To align nearly identical or short query & target - pb-cdunn/blasr GitHub Wiki
When aligning short reads or a query sequence to a nearly identical target sequence, blasr may sometimes fail to return alignments using the default parameters, and in addition, blasr may return non-symmetric results if query and target are switched (e.g., blasr may return more hits by switching near identical query and target)
In order to solve this question, you may want to:
- specify maxMatch (e.g. -maxMatch 15, or -maxLCPLength 15, since it is an alias of maxMatch), or
- use a reduced minMatch (e.g. -minMatch 8)
For example, the following command usually should work:
$ blasr query.fa ref.fa -minMatch 8 -maxMatch 15
More readings if you are interested in reasons behind:
Blasr expects to find optimal hits for pacbio reads (which is long and ~ 85% accuracy) to references in a reasonable time (so short and nearly identical query & target are not what blasr usually deals with).
In the first step, blasr finds perfectly matching seeds at each position between query and target, then merges overlapping seeds, and then uses non-overlapping seeds as anchors to bound possible alignment candidates. Next blasr pre-filters theses alignment candidates based on number of seeds, minimum seed size (minMatch), length of reference and some tuple counting statistics, and finally aligns 'promising' alignment candidates using expensive dynamic programming.
The default value of minMatch is 12, which is the minimum length of seeds to search for. The default value for maxMatch is infinite, which is the max length for blasr to stop walking along a seed.
When aligning 100% identical short query to target, blasr finds perfect matching seeds starting from every single position and walks along every single seed till the end (since query & target match perfectly). Then in the overlapping seed merging step, blasr merges all completely-overlapping seeds to one single long seed which covers the whole alignment (e.g., seeds [0:N) and [1:N), [2:N) are merged into one seed [0:N]). Next, in the pre-filter phase, blasr evaluates whether or not an alignment candidate with one single seed is promising enough or not.

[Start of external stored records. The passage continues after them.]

La4PdAg3 in P4/mmm, (110) surface, 13.2 Å film by DFT (r2SCAN) (remark: doubtful) => D(E) averaged from about 0.2 eV below to about 0.2 eV above E$_F$ 0.890 states/eV per atom
IrMgNaH$_6$ in F-43m, No. 216, substitutional Mn impurity at the Ir site, 1 out of 4 by DFT (r2SCAN) => ΔE$_{sub}$ 3.2 eV
VCaRbCl$_6$ in P312, No. 149, neutral Rb self-interstitial, calculated in a cell of 27 atoms by hybrid DFT (HSE06) => calculated E$_{gap}$ (HOMO-LUMO) 2.929 eV, total magnetization of the cell 7 μ_B, largest on-site spin moment 2.026 μ_B
AlGa$_3$N$_3$P in Pm, No. 6, substitutional Si impurity at the Ga site (site 1 of 3), 1 out of 12 by r2SCAN+D3(BJ)-ATM => ΔE$_{sub}$ 0.7 eV
pyrite-type tin dioxide in Pa-3, No. 205, substitutional Ir impurity at the Sn site, 1 out of 8 by DFT (r2SCAN) => ΔE$_{sub}$ 3.7 eV
SnPb$_4$SSe$_4$ in R3m, No. 160, substitutional P impurity at the S site, 1 out of 4 by hybrid DFT (HSE06) (remark: doubtful) => ΔE$_{sub}$ 1.6 eV
ordered SnSe$_{0.25}$Te$_{0.75}$ in Cmmm, No. 65, neutral Se-site vacancy, calculated in a cell of 32 atoms by DFT (r2SCAN) => mean outward NN displacement Δr around the defect -0.121 Å, largest displacement magnitude among host-lattice atoms 0.540 Å
Cr$_4$Mo$_2$V$_3$ in P-3m1, No. 164, (10-10) surface, 3.6-Å-thick slab by DFT (r2SCAN) => D(E) averaged from about 0.2 eV below to about 0.2 eV above E$_F$ 1.037 states/eV per atom
Ti$_2$ZrO$_6$ in C2, No. 5, neutral Zr self-interstitial, 36 atoms per supercell, pure elements as reference by DFT (r2SCAN) (remark: doubtful: it includes the strain energy of another functional's geometry) => E$_f$ 0.9 eV
PdHfSi in P2$_1$/m, No. 11 by mBEEF => calculated E$_g$ 0.0 eV
ordered CuS$_{0.5}$Te$_{0.5}$ in I-42d, No. 122, neutral S antisite on the Cu site, calculated in a cell of 32 atoms by DFT (PBEsol) => D(E) averaged from about 0.4 eV below to about 0.4 eV above E$_F$ 0.611 states/eV per atom
ordered Ag$_3$In$_{0.5}$Al$_{0.5}$ in P4/mmm, No. 123, substitutional Pt impurity at the Ag site (next to 8 Ag, 2 Al and 2 In), 1 out of 24 by SevenNet-0 (machine-learned potential) => ΔE$_{sub}$ -0.9 eV
NaO in Cmce, (110) surface, 6.4 Å film by PBEsol+D3 => electron affinity χ 0.8 eV
BiNiTe in Pmn2$_1$, No. 31, substitutional Cu impurity at the Ni site, 1 out of 8 by r2SCAN-L => D(E) averaged from about 0.4 eV below to about 0.4 eV above E$_F$ 0.504 states/eV per atom
GaMg in Cmcm, No. 63, (0 0 1) surface, 10.3-Å-thick slab by TM (remark: doubtful: it includes the strain energy of another functional's geometry) => γ$_{surf}$ 1.1 J/m^2
CuNiSr$_2$P$_2$ in P-6m2, No. 187, neutral P self-interstitial, 24 atoms per supercell, pure elements as reference by DFT (r2SCAN) => E$_f$ 0.7 eV
In$_5$Cu in I4/mcm, No. 140, substitutional Fe impurity at the Cu site, 1 out of 4 by HSEsol => spin polarisation near the Fermi level -3.38 %, total magnetization of the cell 1.955 μ_B, largest on-site spin moment 2.842 μ_B
RuCoPbO6 in P312, (11-20) surface, 10.1 Å film by DFT (r2SCAN) (remark: doubtful) => net spin moment 0.1 μ_B/atom
Ni$_3$Pt$_4$Co$_2$ in C2/m, No. 12, (0 0 1) surface, 12.8-Å-thick slab by DFT (r2SCAN) => electron work function 4.9 eV
Cu$_2$La$_2$O$_5$ in Pbam, No. 55, (1 0 0) surface, 5.4-Å-thick slab by vdW-DF3-opt1 (remark: doubtful: it includes the strain energy of another functional's geometry) => γ$_{surf}$ 1.7 J/m^2
NiRb$_2$Br$_5$ in I4mm, No. 107, (1 0 0) surface, 7.4-Å-thick slab by hybrid DFT (HSE06) => ionization potential (IP) 7.0 eV
Cr$_2$MnTeO$_8$ in Cmmm, No. 65 by r2SCAN+rVV10 (remark: not the ground state) => heat of formation -1.9 eV atom⁻¹
andalusite (Al$_2$SiO$_5$), substitutional Sb impurity at the Si site, 1 out of 4 by DD-RSH-CAM => calculated E$_{gap}$ (HOMO-LUMO) 3.921 eV, total magnetization of the cell 1 μ_B
Sn4S5 in I4/m, (001) surface, 11.1 Å film by vdW-DF3-opt1 (remark: doubtful: it includes the strain energy of another functional's geometry) => γ$_{surf}$ 0.4 J/m^2
Al$_2$AgTi in P4mm, No. 99 by DFT (PBEsol) (remark: without LO-TO splitting) => top zone-centre optical mode 314 cm^-1
ordered Hf$_{0.25}$Ti$_{1.75}$N in Imm2, No. 44, (0 1 0) surface, 3.5-Å-thick slab by r2SCAN+SOC => electron work function 3.7 eV
Ba2ThAg2Se5 in C2/m, (010) surface, 4.3 Å film by DFT (r2SCAN) => electron affinity χ 2.6 eV
Al$_2$In$_3$NP$_4$ in Cm, No. 8 by MACE-MPA-0+D3(BJ) (machine-learned potential) => elastic-constant Debye temperature T$_D$ 331.8 K
Pt2Te3 in C2/m, W substituting for Pt (next to 3 Pt and 3 Te), 1 in 12 by vdW-DF-cx => D(E) averaged from about 0.4 eV below to about 0.4 eV above E$_F$ 0.364 states/eV per atom
Ba3Y4O9 in R3, Au substituting for Y (site 4 of 4), 25% Au by OFR2 => total magnetization of the cell 2 μ_B, largest on-site spin moment 0.799 μ_B
AlGa$_3$P$_3$As in Pmm2, No. 25, (0 1 0) surface, 9.7-Å-thick slab by DFT (r2SCAN) => ionization potential (IP) 5.5 eV
AlAuMoTi in Pmmm, No. 47 by BEEF-vdW => D(E) averaged from about 0.4 eV below to about 0.4 eV above E$_F$ 0.644 states/eV per atom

The evaluated goodness of alignment candidates can be close to the border line (because blasr expects aligning a pacbio read to reference, and seeing only a single anchor in an alignment candidate does not sound very promising.)
Setting a non-infinite maxMatch value can be very helpful. Since in the seed searching phase, blasr stops walking along a seed when the seed length is greater than maxMatch. These seeds don't complete overlap with each other and hence cannot be merged in to a single long seed (e.g., seeds [0:15), [1: 16) ..., [N-15:N) won't be merged by blasr). Thus, all these seeds will be considered as anchors in an alignment candidate and counted in the pre-filter evaluation. Apparently, this alignment candidate looks 'good' and will be reported.
In addition, reducing minMatch can also help by increasing the chance that this alignment be considered as 'promising'. That's why with reduced minMatch, blasr sometimes returns more alignments between near identical query & target.